As the Fed was meeting to consider cutting interest rates, it lost control of the very benchmark rate that it manages. It’s been a rough week in the overnight funding market, where interest rates temporarily spiked to as high as 10% for some transactions Monday and Tuesday. The market is considered the basic plumbing for financial markets, where banks who have a short-term need for cash come to fund themselves.
The odd spike in rates forced the Fed to jump in with money market operations aimed at reining them in, and after the second operation Wednesday morning, it seemed to have calmed the market. The Fed announced a third operation for Thursday morning. In a rare move, the Fed’s own benchmark fed funds target rate rose to 2.3% on Tuesday, above the target range set when it cut rates at its last meeting in July. The target range was since cut by a quarter point Wednesday to 1.75% to 2% from 2 to 2.25%.

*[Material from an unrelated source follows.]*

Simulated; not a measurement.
{"formula": "C10H5FN2", "space_group": "P-1", "property": "electric field gradients and quadrupole couplings", "method": {"name": "r²SCAN+rVV10", "program": "dft", "known_error": "In our tests on 74 crystals, 83 quadrupole couplings of various elements lay typically 10% from the measured ones, and within 25% four times in five, though small ones can be far off."}, "notes": ["The gradients are for atoms at rest. Vzz is the tensor's principal value of largest size. A coupling is the size of eQVzz/h, for the isotope's tabulated quadrupole moment Q (Stone, IAEA, INDC(NDS)-0833, 2021). A site's number counts its element's sites in the structure's order.", "Our tests had no ²H, and no ¹⁴N in a molecule. Where water or a CH₃, NH₃ or NH₄ group turns, a measured coupling is an average, and can be far smaller.", "The remaining notes are on the crystal's structure and ground state.", "In a crystal of molecules, the gap in r²SCAN+rVV10 was typically 35 to 45% narrower than by G₀W₀ in our tests."], "values": {"sites": {"C1": {"Vzz_1e21_V_per_m2": 4.64, "asymmetry": 0.25}, "C2": {"Vzz_1e21_V_per_m2": 2.64, "asymmetry": 0.28}, "C3": {"Vzz_1e21_V_per_m2": 2.02, "asymmetry": 0.49}, "C4": {"Vzz_1e21_V_per_m2": 3.44, "asymmetry": 0.14}, "C5": {"Vzz_1e21_V_per_m2": -4.73, "asymmetry": 0.51}, "C6": {"Vzz_1e21_V_per_m2": 1.76, "asymmetry": 0.23}, "C7": {"Vzz_1e21_V_per_m2": -3.33, "asymmetry": 0.03}, "C8": {"Vzz_1e21_V_per_m2": 3.43, "asymmetry": 0.11}, "C9": {"Vzz_1e21_V_per_m2": 2.59, "asymmetry": 0.28}, "C10": {"Vzz_1e21_V_per_m2": -3.36, "asymmetry": 0.05}, "H1": {"Vzz_1e21_V_per_m2": 2.63, "asymmetry": 0.09, "isotope": "2H", "quadrupole_coupling_size_MHz": 0.182, "highest_NQR_line_MHz": 0.141}, "H2": {"Vzz_1e21_V_per_m2": 2.83, "asymmetry": 0.07, "isotope": "2H", "quadrupole_coupling_size_MHz": 0.196, "highest_NQR_line_MHz": 0.15}, "H3": {"Vzz_1e21_V_per_m2": 2.84, "asymmetry": 0.07, "isotope": "2H", "quadrupole_coupling_size_MHz": 0.196, "highest_NQR_line_MHz": 0.151}, "H4": {"Vzz_1e21_V_per_m2": 2.81, "asymmetry": 0.07, "isotope": "2H", "quadrupole_coupling_size_MHz": 0.194, "highest_NQR_line_MHz": 0.149}, "H5": {"Vzz_1e21_V_per_m2": 2.76, "asymmetry": 0.07, "isotope": "2H", "quadrupole_coupling_size_MHz": 0.19, "highest_NQR_line_MHz": 0.146}, "N1": {"Vzz_1e21_V_per_m2": -7.75, "asymmetry": 0.28, "Vzz_axis": "towards a neighbouring C", "isotope": "14N", "quadrupole_coupling_size_MHz": 3.83, "highest_NQR_line_MHz": 3.14}, "N2": {"Vzz_1e21_V_per_m2": -7.98, "asymmetry": 0.2, "Vzz_axis": "towards a neighbouring C", "isotope": "14N", "quadrupole_coupling_size_MHz": 3.94, "highest_NQR_line_MHz": 3.15}, "F": {"Vzz_1e21_V_per_m2": 27.0, "asymmetry": 0.25}}}, "structure": {"cell": {"a": 6.818, "b": 7.029, "c": 8.896, "alpha": 104.68, "beta": 99.49, "gamma": 102.98}, "sites": [["C", "2i", 0.0053, 0.3869, 0.1728], ["C", "2i", 0.02, 0.0869, 0.7602], ["C", "2i", 0.0501, 0.7469, 0.9881], ["C", "2i", 0.0896, 0.2183, 0.9146], ["C", "2i", 0.1904, 0.0111, 0.2962], ["C", "2i", 0.1955, 0.4938, 0.2719], ["C", "2i", 0.2055, 0.6209, 0.4266], ["C", "2i", 0.2627, 0.846, 0.0525], ["C", "2i", 0.3345, 0.9792, 0.2063], ["C", "2i", 0.3896, 0.4934, 0.2345], ["H", "2i", 0.1247, 0.5938, 0.7749], ["H", "2i", 0.1247, 0.0589, 0.6833], ["H", "2i", 0.2529, 0.2971, 0.9575], ["H", "2i", 0.3708, 0.8147, 0.979], ["H", "2i", 0.4972, 0.0575, 0.2579], ["N", "2i", 0.2132, 0.727, 0.5517], ["N", "2i", 0.45, 0.5047, 0.7931], ["F", "2i", 0.2579, 0.1413, 0.445]], "relaxed_in": "r²SCAN+rVV10", "starting_structure": "a measured one from the Crystallography Open Database"}, "ground_state": {"method": "r²SCAN+rVV10", "program": "dft", "energy_above_hull_meV_per_atom": 397, "magnetic_order": "none"}, "notes_on_the_results": {"notes": ["By Löwdin's projections, N1's p orbital along the axis of Vzz holds 1.49 electrons, and the two across it 1.11 each on average; N2's p orbital along the axis of Vzz holds 1.49 electrons, and the two across it 1.11 each on average. These counts move charge from anions to cations, so they compare only between sites with like neighbours, and to about 0.03 electron. In our tests such counts followed large changes of a gradient, but not always those of about 10%.", "The remaining notes are on the crystal's structure and ground state.", "Its volume ends 8% smaller than in the measured structure from which it began. The calculation leaves out thermal and zero-point expansion."]}, "run_times": {"this_property": ["r²SCAN+rVV10 single point with electric field gradients (36 atoms, 120 k-points): 17 s on 16 vCPUs (Intel Xeon).", "r²SCAN+rVV10 single point (36 atoms, 120 k-points): 27 s on 16 vCPUs (AMD EPYC).", "Together these used 12 vCPU-minutes."]}}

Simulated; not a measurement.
{"formula": "Na3Ce2NpTe6", "space_group": "C2/m", "property": "magnetic ordering temperature, exchange couplings and magnons", "method": {"name": "r²SCAN+rVV10 fit to collinear orders' energies, with a classical Monte Carlo", "program": "The DFT code and UppASD 6.0.2", "known_error": "Our tests had too few crystals with such spins to give its error."}, "notes": ["These values belong to the calculated collinear order, which may well not be the real one, and another order would have others.", "Because of the f moments of Ce and Np, none of the figures below is given as a value.", "The Curie–Weiss temperature is much rougher than an ordering temperature, and can have the wrong sign where couplings compete.", "The remaining notes are on the crystal's structure and ground state.", "r²SCAN leaves the 4f electron of trivalent Ce at the Fermi level, which can make an insulator a metal. A partly filled 4f shell has several states in r²SCAN, and a calculation can end in one that is up to 0.1 eV per atom above the lowest.", "A partly filled 5f shell has several states in r²SCAN, and a calculation can end in one that is up to 0.1 eV per atom above the lowest, with another gap and another ranking of the magnetic orders.", "The ground state's moments on neptunium are the spins alone, without the orbital moments that spin–orbit coupling brings. The real moments on neptunium, and their order, may be quite different, or they may vanish.", "r²SCAN+rVV10 can choose the wrong magnetic order, or give one to a crystal that really has none."], "caution": "Some of these results are doubtful; see the notes after them.", "structure": {"cell": {"a": 7.889, "b": 13.68, "c": 7.847, "beta": 109.63}, "sites": [["Na", "2a", 0, 0, 0], ["Na", "4g", 0, 0.3326, 0], ["Ce", "4h", 0, 0.1667, 0.5], ["Np", "2d", 0, 0.5, 0.5], ["Te", "4i", 0.2507, 0, 0.743], ["Te", "8j", 0.246, 0.3346, 0.7429]], "relaxed_in": "r²SCAN+rVV10", "starting_structure": "a calculated one from the Alexandria database"}, "values": {"curie_temperature_K": null}, "ground_state": {"method": "r²SCAN+rVV10", "program": "dft", "energy_above_hull_meV_per_atom": 0, "magnetic_order": "ferromagnetic", "kind_of_order_is_decided_in_this_method": false}, "notes_on_the_results": {"notes": ["The couplings are from the energies of collinear orders, with the relaxed crystal held. 26 runs were made, in cells of up to 24 atoms, of which 2 are left out, for moments that changed their sizes or directions. The k-meshes have 30 to 60 points.", "They are fitted to E = −Σ J e·e over pairs of unit vectors, so a positive J favours parallel spins. There are 16 couplings, out to 9.1 Å, which take in those of longer bonds. Of the couplings, 5 are too small to tell from none, and taken as none. The fit misses the energies by 0.78 meV per spin, where those energies span 82 meV per spin. The spins are Ce 1.0 and Np 4.0 μB, by the orders' net moments. Spin–orbit coupling is left out, and the functional describes the f moments of Ce and Np badly, so what follows may be far from the truth.", "The chief couplings in meV, each with the first atom's number of such neighbours: Ce–Np +2.3 (2 at 4.56 Å); Ce–Ce +98.7 (1 at 4.56 Å), −7.9 (2 at 4.56 Å), −22.2 (2 at 7.85 Å), +17.6 (2 at 7.89 Å), +3.0 (4 at 7.89 Å), −22.8 (2 at 9.07 Å), +2.2 (2 at 9.07 Å); Np–Np +42.7 (2 at 7.85 Å), −137.2 (2 at 7.89 Å), +42.8 (2 at 9.07 Å).", "All of one atom's couplings add up to: Ce +49.1, Np −94.2 meV.", "Cooled in UppASD, the model ends in a spiral or canted state, 120 meV per spin below this order. That gain is 99.4% of the cooled state's energy. In that state the Ce–Ce pairs at 4.56 Å that are parallel in this order have a mean cosine of −0.31, and the Np–Np pairs at 7.89 Å that are parallel in this order have a mean cosine of −0.96.", "In a classical Monte Carlo (UppASD) the cooled state orders at 395 K, against 1080 K in mean field. That state isn't the collinear order that was calculated. In one direction its order has next to no stiffness, since its layers or chains are hardly coupled or since couplings cancel, and a lone layer or chain of such spins never quite orders. So the Monte Carlo's figure is only an estimate: the temperature at which the order spreads across the finite sample that was simulated, or across one of its layers. Whether and where the real crystal orders would depend on its anisotropy and on quantum fluctuations, which are left out. The Curie–Weiss temperature is −321 K for these classical spins.", "The fit has strong couplings of opposite signs at about 7.8 Å. They may stand in for a longer bond that it lacks, in which case its ordering temperature and magnons may be far off.", "With the same couplings, quantum spins that all had one S would have mean-field and Curie–Weiss temperatures (S + 1)/S times as large as these classical ones. But the model's moments differ in size, and if the real spins do too, no such factor holds.", "The remaining notes are on the crystal's structure and ground state.", "The magnetic order is undecided, since the lowest states are too close to rank with confidence.", "The gap depends on the order: in r²SCAN+rVV10 and on the same k-points, another state, with opposed spins and no net moment, has a gap that is 0.10 eV wider.", "Beside the open 4f shell of trivalent Ce, the gap in r²SCAN+rVV10 usually opens at the 4f levels, and one of this size was typically a third of HSE06's in our tests."]}, "run_times": {"this_property": ["r²SCAN+rVV10 single point, 26 runs (spin-polarised): from 2.0 min (12 atoms, 60 k-points) to 70 min (24 atoms, 32 k-points) on 16 vCPUs (Intel Xeon), summing to 8.4 h.", "r²SCAN+rVV10 single point, with its SCF unconverged (12 atoms, 60 k-points, spin-polarised): 6.8 min on 16 vCPUs (Intel Xeon).", "UppASD, classical Heisenberg Monte Carlo temperature scan with the model's ground state (3 spins and 22 couplings per cell, supercells of some thousands of spins): 75 s on 16 vCPUs (AMD EPYC).", "Together these used 137 vCPU-hours."]}}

Fed Chairman Jerome Powell, in addressing the run up in short-term funding rates, said the Fed had been expecting extra demand because of Treasury settlements and a need for cash by corporations who were paying taxes. But he said it was surprised by the volatile market. The Fed on Tuesday accepted $75 billion of $80.5 billion in bids submitted in its overnight repo operation, after accepting $53 billion on Monday. The repo rate was quoted at 2.25% to 2.60% after Tuesday’s operation from a range that was up to above it at 3%, just before it. That rate on Tuesday temporarily hit a high of 9%.